Whether the single individual actually is undergoing a spiritual trial or is a knight of faith, only the single individual himself can decide. But from the paradox itself several characteristic signs may be inferred that are understandable also to someone not in it. The true knight of faith is always absolute isolation; the spurious knight is sectarian. This is an attempt to jump off the narrow path of the paradox and become a tragic hero at a bargain price. The tragic hero expresses the universal and sacrifices himself for it. In place of that, the sectarian Punchinello has a private theater, a few good friends and comrades who represent the universal just about as well as the court observers in Gulddaasen41 represent justice. But the knight of faith, on the other hand, is the paradox; he is the single individual, simply and solely the single individual without any connections and complications. This is the dreadfulness the sectarian weakling cannot endure. Instead of learning from this that he is incapable of doing the great and then openly admitting it—naturally something I cannot but approve, since it is what I myself do—the poor wretch thinks that by joining up with other poor wretches he will be able to do it. But it does not work; in the world of spirit cheating is not tolerated. A dozen sectarians go arm in arm with one another; they are totally ignorant of the solitary spiritual trials that are in store for the knight of faith and that he dares not flee precisely because it would be still more dreadful if he presumptuously forced his way forward. The sectarians deafen one another with their noise and clamor, keep anxiety away with their screeching. A hooting carnival crowd like that thinks it is assaulting heaven, believes it is going along the same path as the knight of faith, who in the loneliness of the universe never hears another human voice but walks alone with his dreadful responsibility.

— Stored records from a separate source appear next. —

Simulation summary

| Compound | Symmetry | Case | Method | Remark | Result | observed |
|---|---|---|---|---|---|---|
| GeTiN₂ | R-3m | - | PBE | - | energy of formation -0.46 eV/atom | - |
| HfPtSi (hafnium platinum silicide) | Pnma | uniaxial strain ∥ [001]: +3% | PBEsol | - | volume 16.0 Å³/atom | unstrained HfPtSi (Pnma): volume 15.91 Å³/atom (diffraction) |
| La₂AsO₂ | I4/mmm | - | PBE | - | calculated band gap 0.00 eV | - |
| LaY₂LuO₆ (lanthanum yttrium lutetium oxide) | P3m1 | - | PBE | - | mean electron mass 1.71 m_e | - |
| InCl₃ (indium chloride) | - | 2D sheet, in the InBr₃ lattice | HSE06@PBE | - | calculated smallest direct gap 4.894 eV | - |
| spinel In₂ZnO₄ | - | - | PBE | - | volume 13.3 Å³/atom | - |
| BiNi₃F₁₂ (bismuth nickel fluoride) | Im-3m | - | PBE+U | - | largest spin moment on one atom 1.720 μB | - |
| MgCdO₂ (magnesium cadmium oxide) | P3m1 | - | r2SCAN | - | volume 14.0 Å³/atom | - |
| Bi₂FeAlO₆ (bismuth iron aluminum oxide) | Fm-3m | - | PBE | - | volume 11.0 Å³/atom | - |
| Ti₃Si₃N₈ | Pm | - | PBE | - | volume 12.3 Å³/atom | - |
| LiF (lithium fluoride) | - | - | RPBE+D3 | - | volume 8.4 Å³/atom | volume 8.17 Å³/atom (diffraction) |
| BaSrCuO3 | Imm2 | - | r2SCAN+D4 | doubtful: it includes the strain energy of another functional's geometry | energy of formation -2.25 eV/atom | - |
| rock-salt LiCl | Fm-3m | +2% biaxial strain in the (001) plane | PET-MAD-S 1.6 (machine-learned potential) | - | energy relative to the unstrained cell 2.600 meV/atom; mean in-plane stress, positive in tension 1.188 GPa | - |
| cubic Sr₂CaWO₆ | - | - | HSE06@PBE | - | calculated band gap 4.66 eV | Sr2CaWO6 (double perovskite, P21/c): band gap 3.51 eV (powder, optical gap quoted from earlier work) |
| shandite Co₃Sn₂S₂ | - | magnetic ordering: ferromagnetic | PBE | - | largest spin moment on one atom 0.357 μB | Co3Sn2S2 (rhombohedral shandite, R-3m): ordered moment 0.3 μB (for Co, earlier transport measurements as cited) |
| TiReSe₄ (titanium rhenium selenide) | P2₁/m | - | PBE+D3(BJ) | - | density 7.510 g/cm³; mean distance to the nearest neighbour 2.509 Å; lattice constant a 5.927 Å; lattice constant b 3.344 Å; lattice constant c 12.44 Å; β of the conventional cell 99.42 ° | - |
| Sr₃Ti₂SnO₉ (strontium titanium tin oxide) | P4/mmm | uniaxial strain ∥ [001]: -0.8% | PBE | - | mean electron mass 0.61 m_e | - |
| Ca₃SrS (calcium strontium sulfide) | Pm-3m | - | PBE | - | shear modulus (Hill average) 15.06 GPa; Young's modulus (Hill average) 37.75 GPa; elastic constant C11 42.35 GPa; elastic constant C12 17.07 GPa; elastic constant C44 16.94 GPa | - |
| BC₂As | Pmm2 | - | PBEsol | - | lowest optical phonon at the zone centre (negative if imaginary) 335.2 cm⁻¹ | - |
| KScO₂ (potassium scandium oxide) | R-3m | [1-100] axis strained by +3%, remaining dimensions unchanged | PBEsol | - | energy relative to the unstrained cell 7.837 meV/atom; uniaxial stress, positive in tension 6.343 GPa | - |
| alpha-quartz-type BeF₂ | - | - | GW (G0W0@PBE) | - | calculated band gap 12.95 eV | - |
| NbW₃C₄ (niobium tungsten carbide) | Imm2 | - | PBE | - | volume 10.8 Å³/atom | - |
| Ca₃PSb | Pmm2 | -0.75% (010) biaxial strain | PBEsol | - | lowest optical phonon at the zone centre (negative if imaginary) 64.14 cm⁻¹ | - |
| Ge₅Si₃ | Cm | uniaxial strain ∥ [100]: +3% | HSE06@PBE | - | calculated band gap 0.78 eV | - |
| InBr (indium bromide) | Cmcm | uniaxial strain ∥ [100]: +1% | LDA | - | lowest optical phonon at the zone centre (negative if imaginary) 23.49 cm⁻¹ | - |
| TiN (titanium nitride) | - | [001], [110] shear strain component = +4.5% | PBE | - | lowest optical phonon at the zone centre (negative if imaginary) 496.8 cm⁻¹ | - |
| alpha-cristobalite-like CO₂ | - | -2.4% (001) biaxial strain | r2SCAN | - | mean electron mass 0.84 m_e | - |
| quartz (SiO₂) | P3₂21 | -1.5% (0001) biaxial strain | PBEsol | - | strain normal to the (0001) plane 0.282 % | - |
| PbGeO₂ | Cm | pressure: 8 GPa | rev-vdW-DF2 | doubtful | hole mass (harmonic mean over directions) 2.063 m_e | - |
| Sb₂PI | P3m1 | pressure: 6 GPa | LDA | - | calculated band gap 0.00 eV | - |
| CoFe | R-3m | - | PBE | - | density of states within about 0.2 eV of the Fermi level 1.090 states/eV per atom; mean Fermi velocity 2.888 10⁵ m/s; spin polarisation near the Fermi level -63.95 %; largest spin moment on one atom 2.488 μB; energy relative to the Cmmm structure 72.25 meV/atom | CoFe (Pm-3m): ordered moment 2.8 μB (for Fe, ordered alloy, approximate, neutron diffraction and magnetization) |
| LuTaO₄ (lutetium tantalum oxide) | P-4m2 | - | LDA | without LO-TO splitting | top optical phonon 691 cm-1 | - |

The knight of faith is assigned solely to himself; he feels the pain of being unable to make himself understandable to others, but he has no vain desire to instruct others. The pain is his assurance; vain desire he does not know—for that his soul is too earnest. The spurious knight quickly betrays himself by this expertise that he has acquired instantly. He by no means grasps what is at stake: that insofar as another individual is to go the same path he must become the single individual in the very same way and then does not require anyone’s advice, least of all the advice of one who wants to intrude. Here again, unable to endure the martyrdom of misunderstanding, a person jumps off this path and conveniently enough chooses the worldly admiration of expertise. The true knight of faith is a witness, never the teacher, and therein lies the profound humanity, which has much more to it than this trifling participation in the woes and welfare of other people that is extolled under the name of sympathy, although, on the contrary, it is nothing more than vanity. He who desires only to be a witness confesses thereby that no man, not even the most unimportant man, needs another’s participation or is to be devalued by it in order to raise another’s value. But since he himself did not obtain at bargain price what he obtained, he does not sell it at bargain price, either. He is not so base that he accepts the admiration of men and in return gives them his silent contempt; he knows that true greatness is equally accessible to all.

Therefore, either there is an absolute duty to God—and if there is such a thing, it is the paradox just described, that the single individual as the single individual is higher than the universal and as the single individual stands in an absolute relation to the absolute—or else faith has never existed because it has always existed, or else Abraham is lost, or else one must interpret the passage in Luke 14 as did that appealing exegete and explain the similar and corresponding passages42 in the same way.